I’ve been through a few airports, got on a few planes and even done a solo trip or two. So I’ve picked a few helpful hints and tricks over the years. Being the nice guy that I am – I like to share the knowledge that I have.
The first thing in the wheelchair flight survival guide is always to make sure the airline know you are coming. Whatever the airline, whatever type of flight, always make sure that they know you are coming and have a seat booked for you.
Then you need to think about to prepare your chair. If it is going to go in the hold, you need to think about removing anything that could get lost or damaged. I’ve lost cushions and all sorts over the years. Its important to think about what you might need to keep hold of. This might be meds or pieces of assistive tech.

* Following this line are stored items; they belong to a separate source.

According to ML-r2SCAN+rVV10, La6SiIn2Se3 (space group Pmmn) has a modulus of rigidity (G) of 31.2 GPa.

At the ML-DFT (r2SCAN) level, CrAuPt2 (space group P4/mmm) shows a modulus of rigidity (G) of 67 GPa.

According to ML-DFT (r2SCAN), GaMo<sub>3</sub>N<sub>5</sub> (space group P4/mbm, #127) has a modulus of rigidity (G) of 141 GPa.

According to ML-r2SCAN+rVV10, RbSnI3 (space group Pm-3m) has a modulus of rigidity (G) of 9.0 GPa.

According to ML-DFT (r2SCAN), Au<sub>4</sub>FeRuSi<sub>6</sub>Y<sub>3</sub> (space group I-4m2, #119) has a modulus of rigidity (G) of 57 GPa.

At the ML-DFT (r2SCAN) level, Zr16Sc8Ti3 (space group P21212) shows a modulus of rigidity (G) of 39.6 GPa.

At the ML-DFT (r2SCAN) level, CuInZrSe3 (space group P21/m) shows a modulus of rigidity (G) of 17.3 GPa.

According to ML-DFT (r2SCAN), AgAlAuGa (space group F-43m, #216) has a modulus of rigidity (G) of 15.0 GPa.

At the ML-DFT (r2SCAN) level, Ti3NiIr2Rh2Al (space group Amm2) shows a modulus of rigidity (G) of 100 GPa.

According to ML-DFT (r2SCAN), YPt2In5 (space group Immm) has a modulus of rigidity (G) of 29.7 GPa.

According to ML-r2SCAN+rVV10, CaY2O4 (space group Fd-3m) has a modulus of rigidity (G) of 51 GPa.

At the ML-DFT (r2SCAN) level, Cu<sub>3</sub>Ir<sub>4</sub>O<sub>15</sub>W (space group R32, #155) shows a modulus of rigidity (G) of 95 GPa.

According to ML-DFT (r2SCAN), TlBa2RhNb2O9 (space group P-3m1) has a modulus of rigidity (G) of 98 GPa.

According to ML-r2SCAN+U, As<sub>2</sub>Ba<sub>2</sub>MnO<sub>8</sub> (space group P2<sub>1</sub>/c, #14) has a modulus of rigidity (G) of 25.1 GPa.

According to ML-DFT (r2SCAN), Hf<sub>2</sub>O<sub>6</sub>Ti (space group P4<sub>2</sub>/mnm, #136) has a modulus of rigidity (G) of 110 GPa.

At the ML-r2SCAN+rVV10 level, ScMoSbO6 (space group Pc) shows a modulus of rigidity (G) of 93 GPa.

## As₃P₂H₁₅O₁₅ in P2₁
ML-r²SCAN+rVV10 results
conduction-band effective mass: 4 m0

Estimates, from a fitted model

Columns: ML-estimated Debye characteristic temperature [kelvins]; ML-estimated ΔH_f [eV/atom]; ML-estimated thermal conductivity κ [W/(cm K)]
Sn4.19Sb0.8Pd1.91Te3.1: 184 -0.36 0.113
Zn0.5Cu0.5O: 386 -1.27 0.064
Fe1.62Co1.38Ge0.75Sb0.25: 359 -0.15 0.164
Si3N3.9Sb0.1: 890 -1.18 0.371
Yb3Sb4Be2: 209 -0.75 0.0217
CrOs4As12: 348 -0.25 0.0423
Zr0.3Nb2.7CrS6: 409 -1.28 0.0285
LaB7Mo3: 672 -0.52 0.246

# Surrogate-model predictions for known or invented materials (not first-principles results)

We ran ML-HSE06 on Si–Ti–Y–O–N glass (22.6 at.% Si, 9.5 at.% Ti, 3.2 at.% Y, 56.3 at.% O and 8.4 at.% N) (remark: a learned potential made the glass) and found that its estimated bandgap energy with band tails included is 3.62 eV.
# ML estimates for known or invented materials

With ML-r2SCAN+rVV10, we obtain for the PrHg(100)/Rb2PtS2(011) interface (remark: this method failed a lab check) a work of separation (WoS) of 0.87 J m-2.

With ML-r²SCAN, we obtain for dilute-limit Sn incorporation in Mo a heat of solution with respect to the pure elemental solute of 0.58 eV.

crystal	symmetry	method	shear elastic modulus [GPa]
orthorhombic Ba2MgO3 (barium magnesium oxide)	#71	ML-DFT-r2SCAN	37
* NiIn2Te4 in R-3m, Ni-site vacancy: ML-r2SCAN+rVV10 with HSE06 band edges (remark: further charges may be stable) (0/-1) defect level above the top of the valence band 0.3 eV
* ordered ZnTe0.5Se0.5 in I-42d, Ir on the Se site: ML-HSE06 (remark: further charges may be stable) (0/-1) defect level above the top of the valence band 0.7 eV
* AlPS4 in P-42c, As on S's site: ML-DD-RSH-CAM (remark: further charges may be stable) (0/-1) defect level above the top of the valence band 2.9 eV
* AgInSeS in Cc, F on the S site: ML-HSE06 (remark: further charges may be stable) (0/-1) defect level above the top of the valence band 1.2 eV
* Cs2Sr2SbP in P4mm, Ni on Sr's site: ML-r2SCAN+rVV10 with HSE06 band edges (remark: further charges may be stable) (0/-1) defect level above the top of the valence band 1.1 eV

Depending on how long your flight is, these things could be really important to you.
On the meds side of things, this is where I think products like Sabi – are so good. They allow you the flexibility to say – “This is what I need right now and this is what I’ll need later.” I really like them because the whole range is useful but stylish to.
Before you travel with your expensive wheelchair, scooter and power chair – give yourself peace of mind – get insurance.

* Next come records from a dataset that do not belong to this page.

Values estimated by a neural network (not first-principles results):

[ML-r2SCAN+rVV10] triclinic C6H16Sc2N2O12 (P-1): effective mass of holes = 10.4 m_e
[ML-DFT-r2SCAN] cubic La7Mg (Fm-3m): intraband plasma frequency = 2.89 eV
[ML-r2SCAN+rVV10 with HSE06 band edges] monoclinic Ba2SiSe4 (P21/m), H interstitial defect, optimal growth conditions for forming the defect (remark: further charges may be stable): defect formation energy at mid-gap = 1.78 eV
[ML-DFT-r2SCAN] Ba5Ta2O10 (P21), temperature: 300: mean κ_lat at 300 K with no phonon–isotope scattering (r2SCAN phonon BTE) = 0.86 W/m·K
[ML-DFT-r2SCAN] tetragonal MoPd6Zn (P4/mmm): estimated band gap Eg = 0.00 eV
[an ML model of a learned potential] melt-quenched amorphous Si-La-Ti-O (cation ratio Si:La:Ti = 51:44:5): specific mass = 4.31 g/cm³
[ML-r2SCAN with HSE06 band edges] lanthanum monotelluride deposited on diamond(111) (remark: this method failed a lab check): Schottky barrier Φn = 3.86 eV
[ML-r2SCAN+rVV10] C2/c Y2MoO6(010) on R-3 CaSnO3(01-12) (remark: this method failed a lab check): work of separation = 1.80 J/m^2
[ML-DFT-r2SCAN] monoclinic La2SnZrO6 (P21/c): static k value = 40.9
[ML-DFT-HSE06] Al2H4ScC2P2O8(PO4) (P-1): estimated band gap Eg = 6.39 eV
[ML-DFT-r2SCAN] monoclinic La2TiO5 (C2/m), Ti_La + La_Ti antisite pair, charge: 0: antisite pair formation energy (nearby sites) = 3.09 eV
[ML-DFT-r2SCAN] rhombohedral Sr2Sc2O5 (R3m), neutral O-site vacancy, O-rich growth conditions: energy of formation = 6.35 eV
[ML-DFT-r2SCAN] hexagonal RuZn2Si (P63/mmc): estimated band gap Eg = 0.00 eV
[ML-r2SCAN with HSE06 band edges] monoclinic Sr2ZnO3 (C2/c), Sr-site vacancy, optimal growth conditions for forming the defect (remark: further charges may be stable): defect formation energy at mid-gap = 0.59 eV
[ML-r2SCAN+rVV10] Na2S (Fm-3m), (111) surface: ionization energy = 4.15 eV
[ML-r2SCAN with HSE06 band edges] SrB2Se6 (Cmce), Br on Se's site (remark: further charges may be stable): transition level ε(+/0) measured from the VBM = 1.01 eV
[ML-DFT-r2SCAN] melt-quenched amorphous Si26.1Mg8.6Y6.1O37.9N21.3 (remark: a learned potential made the glass): estimated gap with tail states = 3.50 eV
[ML-DFT-r2SCAN] hexagonal lanthanum (P63/mmc), dilute solid solution of gallium: solution enthalpy referenced to the pure solute element = -0.91 eV
[ML-DFT-r2SCAN] tetragonal SrGaZnGe2 (I-4m2): estimated band gap Eg = 0.00 eV
[ML-DFT-HSE06] Y6Co2NiGe3O18 (P21/c), (111) surface, from the bulk band edges: ionization energy = 6.52 eV
[ML-r2SCAN+U] monoclinic Mn11Cr6SiF32 (C2/c): estimated band gap Eg = 1.44 eV
[ML-r2SCAN+rVV10] two-layer Ag2IF(H2O) slab (remark: this method failed a lab check): work of separation = 0.568 J/m^2
[ML-r2SCAN+rVV10 with HSE06 band edges] P-6m2 WC(10-11) on P63/mmc MoTe2(0001) (remark: this method failed a lab check): Schottky barrier Φn = 0.33 eV
[an ML model of a dielectric-dependent hybrid+SOC] β-(AlxGa1−x)2O3 (x = 0.375)/β-(AlxIn1−x)2O3 (x = 0.75) heterojunction on β-AlGaO3(010) (remark: this method failed a lab check): CBO (β-Al1.5In0.5O3 − β-Al0.75Ga1.25O3) = -0.08 eV
[ML-DFT-HSE06] monoclinic Cu3Ga3Te4Se2 (C2), N-for-Te substitution (remark: further charges may be stable): transition level ε(0/−) measured from the VBM = 0.03 eV
[ML-r2SCAN+rVV10] amorphous Hf78Ti13Ta9 oxide (remark: a learned potential made the glass): gravimetric density = 8.72 g/cm³
[ML-DFT-HSE06] trigonal SrMn(PO4)2 (P-3): optical dielectric constant = 3.65
[ML-DFT-r2SCAN] TiCu6Zn5 (P4/m): formation energy = -0.09 eV per atom
[ML-r2SCAN+rVV10] tetragonal Bi2S5 (I4), Bi_S + S_Bi antisite pair, charge: 0: antisite pair formation energy (nearby sites) = 1.57 eV
[ML-r2SCAN+rVV10] tantalum carbide (100)/1L-Bi2Se3 junction: unrelaxed work of separation W_sep = 0.73 J/m^2
[ML-DFT-HSE06] orthorhombic sodium permanganate (Pnma), (001) surface plane, from the bulk band edges: ionization energy = 8.95 eV
[ML-r2SCAN+U and HSE06] tetragonal MnAuSbO6 (P42nm): optical dielectric constant = 7.09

So before you fly with your wheelchair – sit and consider all this stuff. The answers will tell you what know of bag(s) that you need.
I recently did a review of the Cabin Max Mertz and I have to say that I really like it. It means that I can still push my wheelchair myself through the airport. When I reflected on it though – my thought was that I could really do with something else to stash a few essentials into. Then I had a lightbulb moment!
Trabasack is the thing that I need to stash my money, and my essentials and keep them in easy reach.
Top Tips For Check In
There isn’t much to say here really. Mostly staff are really well trained these days. I do have a couple of tips though:
- Lots of airlines now have apps where you can store securely your boarding passes. This means less paper and less stuff to handle because lets face it, us wheelchair users never have a free hand.
- They will need to tag your chair to put it in the hold – do not let them put it on anywhere but the back bar of your chair. Anywhere else and it just gets in the way.
My circulation isn’t generally a problem. But having said that even I feel it a little after a flight of 4 hours plus. Flight socks aren’t sexy. But hey, nobody needs to know your wearing them. Same goes for getting to the toilet. When the queue is a mile deep and the isle is tiny, you may think better of it and wear a discreet catheter.